Description
The first part of the task is to find a real-life big data problem or competition on Kaggle which solution relies on the functionality available in daal4py-optimized Scikit-learn. I.e. the solution should run at least several minutes and spend more than 70% of time in the following algorithms, in one of them or in the combination:
• Linear or ridge regression
• LASSO or elastic net regularization
• Logistic regression
• Principal component analysis (PCA)
• K-Means clustering
• Pairwise distance (cosine or correlation)
• C-support vector classification (SVC)
The second part of the task is to reproduce the solution using Intel-optimized Scikit-learn and check the correctness of the new solution. It means that the accuracy of intel-optimized solution should not degrade comparing to the original solution. Contribute your example to repository.
- The data analytics or machine learning task that satisfies the requires found; the solution to the task is reproduced and gives satisfactory accuracy results with both vanilla Scikit-learn and Intel-optimized Scikit-learn. Outcome: Jupyter notebook.

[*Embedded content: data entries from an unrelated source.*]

At the HSE06 level, triclinic Bi₂FeGaO₆ (P1, No. 1) shows an average volume per atom of 13.5 Å^3/atom.
At the rev-vdW-DF2 level, MgSc2Te4 (C2/m) shows an average volume per atom of 28.6 Å^3/atom.
At the r2SCAN+rVV10 level, orthorhombic Nd₂Ti₃O₈Br₂ (Pbcn, No. 60) shows an average volume per atom of 14.8 Å^3/atom.
According to r²SCAN, cubic LiCo₅S₈ (F4̄3m, No. 216) has an average volume per atom of 15.3 Å^3/atom.
At the r²SCAN level, orthorhombic Fe₃B₄ (Immm, No. 71) shows an average volume per atom of 7.7 Å^3/atom.
According to r²SCAN, tetragonal Ta₂Ga (I4/mcm, No. 140) has an average volume per atom of 16.7 Å^3/atom.
At the r²SCAN level, orthorhombic LuRuGe (Pnma, No. 62) shows an average volume per atom of 17.9 Å^3/atom. Experiment gives LuRuGe (Pnma) a volume of 17.81 Å³/atom (diffraction).
At the r2SCAN+D4 level, orthorhombic sulfur monobromide (Aea2, No. 41) shows an average volume per atom of 29.6 Å^3/atom. In the lab, it shows a volume of 30.02 Å³/atom (diffraction).
At the r²SCAN level, tetragonal CdInAlTe₄ (I4̄, No. 82) shows an average volume per atom of 34.5 Å^3/atom.
At the HSE06 level, cubic zinc monoxide (F4̄3m, No. 216) shows an average volume per atom of 11.9 Å^3/atom. As measured, ZnO (P63mc) has a volume of 11.90 Å³/atom (293 K, diffraction).
At the r2SCAN+rVV10 level, tetragonal magnesium thioaluminate (I4̄, No. 82) shows an average volume per atom of 21.8 Å^3/atom. In experiments on MgAl2S4 (Pnma), the volume is 19.10 Å³/atom (diffraction).
At the r²SCAN level, orthorhombic Ti₂PdCu₂ (Immm, No. 71) (NSP calculation) shows an average volume per atom of 14.0 Å^3/atom.
According to r²SCAN, cubic Au₂TiAl (Fm3̄m, No. 225) has an average volume per atom of 16.5 Å^3/atom.
At the r²SCAN level, tetragonal Ru₃PdGa₄ (P4/mmm, No. 123) shows an average volume per atom of 13.7 Å^3/atom.
At the HSE06 level, tetragonal BaSiP₂ (I4̄2d, No. 122) shows an average volume per atom of 24.6 Å^3/atom.
At the r2SCAN+rVV10 level, Ag2InBSe4 (P1) (no spin) shows an average volume per atom of 22.9 Å^3/atom.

- The original solution got one of the following improvements:
a. The solution shows significant improvement in the trained model’s accuracy using Intel-optimized Scikit-learn comparing to vanilla Scikit-learn. But the time spent on the improved model training is no longer than the time spent on the original model training with vanilla Scikit-learn.
b. The solution shows 1.5X speedup in the part of model training using Intel-optimized Scikit-learn comparing to vanilla Scikit-learn.